📄 APA-0015 Implemented

Accra Comprehensive Peace Agreement

Also known as: Accra CPA

Country
Liberia
Region
West Africa
Date signed
18 August 2003
Type
Comprehensive Peace Agreement
Mediator(s)
ECOWAS (Gen. Abdulsalami Abubakar)

Ended Liberia's second civil war after Charles Taylor's departure into exile, establishing a two-year transitional government excluding the principal warlords from the top office, comprehensive DDR under UNMIL, and elections won in 2005 by Ellen Johnson Sirleaf.

Conflict Background

With LURD shelling Monrovia and Taylor indicted by the Special Court for Sierra Leone, ECOWAS-led talks in Accra — famously pressured by the Women of Liberia Mass Action for Peace — produced a settlement conditioned on Taylor's exit to Nigeria.

Negotiation Context

The agreement broke the Liberian cycle of warlord-led transitions by barring faction leaders from contesting the immediate elections and internationalising security through a large UN mission.

Parties

  • Government of Liberia
  • Liberians United for Reconciliation and Democracy (LURD)
  • Movement for Democracy in Liberia (MODEL)
  • Political parties and civil society

Mediators & Guarantors

  • · ECOWAS (Gen.
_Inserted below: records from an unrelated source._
Relaxed structures: I41/a AgTcO4(101) on C2/m In2Ge2O7(010)

2 cells of AgTcO4(101) on 2 of In2Ge2O7(010), with [11-1] along [100]; the film is strained by +2.6% and −4.3% in the plane and +1.2% along its normal. The learned potential PET-MAD placed the film on the substrate, for up to three pairs of terminations. DFT then relaxed up to 6 Å on each side of the interface, with the rest of the substrate held and the rest of the film rigid, and the same atoms of each slab alone.

The interface (20 Ag, 20 Ge, 20 In, 150 O and 20 Tc atoms), relaxed in r2SCAN+rVV10:
230
Lattice="-1.428 6.5385 0 -9.877 0 0 0 0 60.48" pbc="T T F"
O -9.164 1.854 7.323
O -4.225 1.854 7.323
O -7.083 4.686 7.319
O -2.145 4.686 7.319
In -5.653 3.272 7.534
In -0.715 3.272 7.534
O -7.407 0.001 8.402
O -2.469 0.001 8.402
Ge -8.254 1.478 8.787
Ge -3.316 1.478 8.787
Ge -7.989 5.064 8.787
Ge -3.05 5.064 8.787
O -6.879 2.545 9.083
O -1.941 2.545 9.083
O -9.364 3.999 9.084
O -4.426 3.999 9.084
O -9.211 1.473 10.27
O -4.273 1.473 10.27
O -7.033 5.066 10.269
O -2.095 5.066 10.269
In -5.653 3.271 10.684
In -0.714 3.271 10.684
In -4.939 0.001 11.627
In -0.001 0.001 11.627
O -6.326 1.701 11.912
O -1.387 1.701 11.912
O -9.919 4.838 11.913
O -4.98 4.838 11.913
O -8.661 0.591 13.347
O -3.723 0.591 13.347
Ge -7.331 1.733 13.347
Ge -2.392 1.733 13.347
O -8.122 3.269 13.347
O -3.183 3.269 13.347
Ge -8.913 4.805 13.347
Ge -3.974 4.805 13.347
O -7.582 5.948 13.347
O -2.644 5.948 13.347
O -6.359 1.696 14.811
O -1.421 1.696 14.811
O -9.884 4.842 14.811
O -4.946 4.842 14.811
In -4.938 0 15.052
In 0 0 15.052
In -5.652 3.269 16.047
In -0.714 3.269 16.047
O -9.17 1.573 16.288
O -4.232 1.573 16.288
O -7.073 4.966 16.288
O -2.135 4.966 16.288
O -7.408 0 17.751
O -2.469 0 17.751
Ge -8.199 1.536 17.751
Ge -3.26 1.536 17.751
O -6.869 2.679 17.751
O -1.93 2.679 17.751
O -9.375 3.86 17.751
O -4.436 3.86 17.751
Ge -8.045 5.003 17.751
Ge -3.106 5.003 17.751
O -9.17 1.573 19.215
O -4.232 1.573 19.215
O -7.073 4.966 19.215
O -2.135 4.966 19.215
In -5.652 3.269 19.456
In -0.714 3.269 19.456
In -4.938 0 20.451
In 0 0 20.451
O -6.359 1.696 20.692
O -1.421 1.696 20.692
O -9.884 4.842 20.692
O -4.946 4.842 20.692
O -8.661 0.591 22.156
O -3.723 0.591 22.156
Ge -7.331 1.733 22.156
Ge -2.392 1.733 22.156
O -8.122 3.269 22.156
O -3.183 3.269 22.156
Ge -8.913 4.805 22.156
Ge -3.974 4.805 22.156
O -7.582 5.948 22.156
O -2.644 5.948 22.156
O -6.317 1.703 23.592
O -1.42 1.694 23.608
O -9.943 4.832 23.581
O -4.932 4.84 23.616
In -0.005 0.009 23.867
In -6.366 6.525 23.865
In -5.621 3.253 24.844
In -0.764 3.277 24.82
O -9.134 1.559 25.088
O -7.085 4.945 25.051
O -4.267 1.447 25.23
O -2.131 5.102 25.251
O -1.952 2.488 26.449
O -9.47 4.045 26.436
O -6.912 2.729 26.499
O -4.436 3.983 26.485
Ge -7.998 4.99 26.547
Ge -8.17 1.487 26.559
O -7.128 0.107 26.682
Ge -3.36 1.453 26.741
Ge -3.073 5.079 26.741
O -3.968 6.511 27.192
O -9.143 1.63 27.985
In -10.558 3.148 27.993
In -5.655 3.424 28.129
O -7.132 4.875 28.064
O -4.357 1.792 28.151
O -2.143 4.634 28.164
Ag -5.923 0.347 29.211
O -9.71 3.446 29.962
O -0.374 0.648 30.185
O -5.381 4.007 30.171
O -7.562 1.538 30.438
Ag -1.595 4.951 30.395
O -3.993 0.206 30.747
Tc -9.224 1.894 30.715
O -2.196 2.561 31.079
O -7.861 5.378 31.078
Tc -5.077 5.222 31.402
O -3.395 5.193 31.753
O -10.289 5.796 32.292
O -9.44 2.045 32.395
O -4.601 2.699 32.44
Tc -2.919 2.427 32.619
Tc -8.598 5.598 32.608
O -5.912 5.043 32.911
O -2.66 0.855 33.304
O -6.531 0.456 33.417
O -8.405 4.176 33.568
O -2.16 3.589 33.666
Ag -6.542 2.773 33.826
Ag -2.244 6.08 33.835
Ag -5.886 6.522 34.927
Ag -10.092 3.22 34.978
O -4.41 2.439 35.128
O -10.078 5.749 35.094
O -8.206 1.933 35.51
O -3.981 5.202 35.51
O -0.901 0.907 35.9
O -6.553 4.176 35.9
Tc -8.014 0.367 36.209
Tc -3.79 3.636 36.209
O -6.319 0.166 36.458
O -2.094 3.435 36.458
O -3.396 0.967 37.168
O -9.048 4.236 37.168
Tc -1.699 0.773 37.421
Tc -7.351 4.042 37.421
O -8.806 0.231 37.733
O -4.582 3.5 37.733
O -7.159 2.477 38.127
O -2.935 5.747 38.127
O -1.048 1.96 38.496
O -6.701 5.23 38.496
Ag -5.285 1.135 38.633
Ag -1.061 4.405 38.633
Ag -8.851 1.592 39.801
Ag -4.627 4.861 39.801
O -3.231 0.761 39.943
O -8.883 4.031 39.943
O -6.984 0.24 40.32
O -2.76 3.51 40.32
O -5.332 2.484 40.709
O -10.984 5.754 40.709
Tc -2.568 1.944 41.018
Tc -8.221 5.213 41.018
O -0.873 1.743 41.268
O -6.525 5.012 41.268
O -7.826 2.544 41.977
O -3.602 5.813 41.977
Tc -6.129 2.35 42.231
Tc -1.905 5.619 42.231
O -3.36 1.808 42.542
O -9.013 5.077 42.542
O -5.938 0.785 42.936
O -1.713 4.054 42.936
O -9.704 0.268 43.305
O -5.479 3.538 43.305
Ag -9.716 2.712 43.443
Ag -5.492 5.982 43.443
Ag -3.405 3.169 44.61
Ag -9.058 6.438 44.61
O -7.661 2.338 44.753
O -3.437 5.608 44.753
O -1.538 1.817 45.129
O -7.191 5.087 45.129
O -4.11 0.792 45.519
O -9.763 4.061 45.519
Tc -1.347 0.252 45.827
Tc -6.999 3.521 45.827
O -9.528 0.051 46.077
O -5.304 3.32 46.077
O -6.605 0.852 46.786
O -2.38 4.121 46.786
Tc -4.908 0.658 47.04
Tc -10.56 3.927 47.04
O -2.139 0.116 47.351
O -7.791 3.385 47.351
O -10.369 2.362 47.746
O -6.144 5.632 47.746
O -4.289 1.841 48.13
O -9.942 5.11 48.13
Ag -8.49 1.066 48.343
Ag -4.265 4.336 48.343
Ag -2.154 1.482 49.421
Ag -7.807 4.751 49.421
O -6.484 0.643 49.641
O -2.26 3.913 49.641
O -0.29 0.171 49.978
O -5.942 3.44 49.978
O -8.464 2.415 50.565
O -4.239 5.684 50.565
Tc -5.776 1.858 50.662
Tc -1.551 5.127 50.662
O -4.08 1.582 50.833
O -9.733 4.851 50.833
O -1.085 2.364 51.826
O -6.738 5.634 51.826
Tc -9.257 2.301 52.098
Tc -5.032 5.57 52.098
O -6.413 1.762 52.242
O -2.189 5.031 52.242
Ag -3.084 2.601 52.82
Ag -8.737 5.871 52.82
O -8.943 0.799 52.874
O -4.719 4.068 52.874
O -3.153 0.305 53.154
O -8.806 3.574 53.154

The strained slab of I41/a AgTcO4(101) alone (20 Ag, 80 O and 20 Tc atoms), relaxed in r2SCAN+rVV10:
120
Lattice="-1.428 6.5385 0 -9.877 0 0 0 0 38.4" pbc="T T F"
O -9.823 0.72 7.684
O -5.597 3.991 7.686
O -4.005 0.223 7.984
Ag -5.646 1.697 8.002
O -9.658 3.491 7.982
Ag -1.422 4.964 8.001
O -2.301 2.507 8.597
O -7.953 5.775 8.597
Tc -9.35 1.982 8.746
Tc -5.124 5.253 8.748
O -7.643 1.904 9.004
O -3.418 5.174 9.006
O -4.647 2.699 9.991
O -10.299 5.967 9.99
Tc -2.95 2.427 10.173
Tc -8.602 5.696 10.172
O -10.132 1.876 10.286
O -5.907 5.146 10.287
O -2.779 0.848 10.865
O -8.431 4.117 10.865
O -6.473 0.385 11.182
O -2.248 3.654 11.183
Ag -6.557 2.816 11.409
Ag -2.332 6.085 11.408
Ag -10.114 3.235 12.502
Ag -5.89 6.505 12.502
O -4.436 2.447 12.693
O -10.089 5.717 12.693
O -8.23 1.93 13.085
O -4.006 5.199 13.085
O -0.925 0.905 13.475
O -6.578 4.174 13.475
Tc -8.039 0.365 13.783
Tc -3.814 3.634 13.783
O -6.343 0.163 14.033
O -2.119 3.433 14.033
O -3.42 0.965 14.742
O -9.072 4.234 14.742
Tc -1.723 0.77 14.996
Tc -7.375 4.04 14.996
O -8.831 0.229 15.307
O -4.606 3.498 15.307
O -7.184 2.475 15.702
O -2.959 5.744 15.702
O -1.073 1.958 16.071
O -6.725 5.227 16.071
Ag -5.31 1.133 16.208
Ag -1.085 4.402 16.208
Ag -8.876 1.589 17.376
Ag -4.651 4.858 17.376
O -3.255 0.759 17.518
O -8.907 4.028 17.518
O -7.008 0.238 17.894
O -2.784 3.507 17.894
O -5.356 2.482 18.284
O -11.009 5.751 18.284
Tc -2.592 1.942 18.592
Tc -8.245 5.211 18.592
O -0.897 1.74 18.842
O -6.549 5.01 18.842
O -7.851 2.542 19.552
O -3.626 5.811 19.552
Tc -6.154 2.347 19.805
Tc -1.929 5.617 19.805
O -3.385 1.806 20.117
O -9.037 5.075 20.117
O -5.962 0.783 20.511
O -1.737 4.052 20.511
O -9.728 0.266 20.88
O -5.503 3.535 20.88
Ag -9.741 2.71 21.017
Ag -5.516 5.979 21.017
Ag -3.429 3.166 22.185
Ag -9.082 6.436 22.185
O -7.686 2.336 22.327
O -3.461 5.605 22.327
O -1.562 1.815 22.704
O -7.215 5.084 22.704
O -4.134 0.79 23.093
O -9.787 4.059 23.093
Tc -1.371 0.249 23.402
Tc -7.023 3.519 23.402
O -9.552 0.048 23.652
O -5.328 3.317 23.652
O -6.629 0.849 24.361
O -2.405 4.119 24.361
Tc -4.932 0.655 24.615
Tc -10.584 3.924 24.615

Abdulsalami Abubakar)
  • · ECOWAS
  • · African Union
  • · United Nations (UNMIL)
  • · ICGL contact group

Key Provisions

National Transitional Government of Liberia headed by a neutral chairman (Gyude Bryant)
Faction leaders excluded from heading the transition
Comprehensive DDRR programme under UNMIL (some 100,000 combatants processed)
Governance reform commissions and a TRC
Elections in October 2005

Implementation

Implemented and concluded; Liberia functions as the reference case for sequenced DDR, transitional exclusion of belligerent leaders, and phased peacekeeping drawdown.

Timeline

  1. 2003-08-11
    Taylor resigns and departs to Nigeria
  2. 2003-08-18
    CPA signed in Accra
  3. 2003-10
    UNMIL deploys at 15,000 strength
  4. 2005-11
    Johnson Sirleaf wins run-off; first elected post-war government
  5. 2018
    UNMIL completes withdrawal after peaceful power alternation

Challenges

  • Transitional government corruption scandals (GEMAP imposed in response)
  • Reintegration underfunded relative to disarmament
  • Regional mercenary recycling into Côte d'Ivoire

Outcomes

  • Two decades of peace, two constitutional transfers of power, full peacekeeping exit
  • One of Africa's clearest cases of successful comprehensive implementation
  • Demonstrated the strategic weight of organised women's civil society in mediation

Lessons

  • Excluding belligerent leaders from transitional headship removes the war's principal incentive
  • Early, overwhelming peacekeeping presence changes combatant calculations
  • Civil society coalitions can supply mediation leverage states lack

Related CRCA Resources

References

  • Accra Comprehensive Peace Agreement (2003).
  • Gbowee, L. (2011). Mighty Be Our Powers.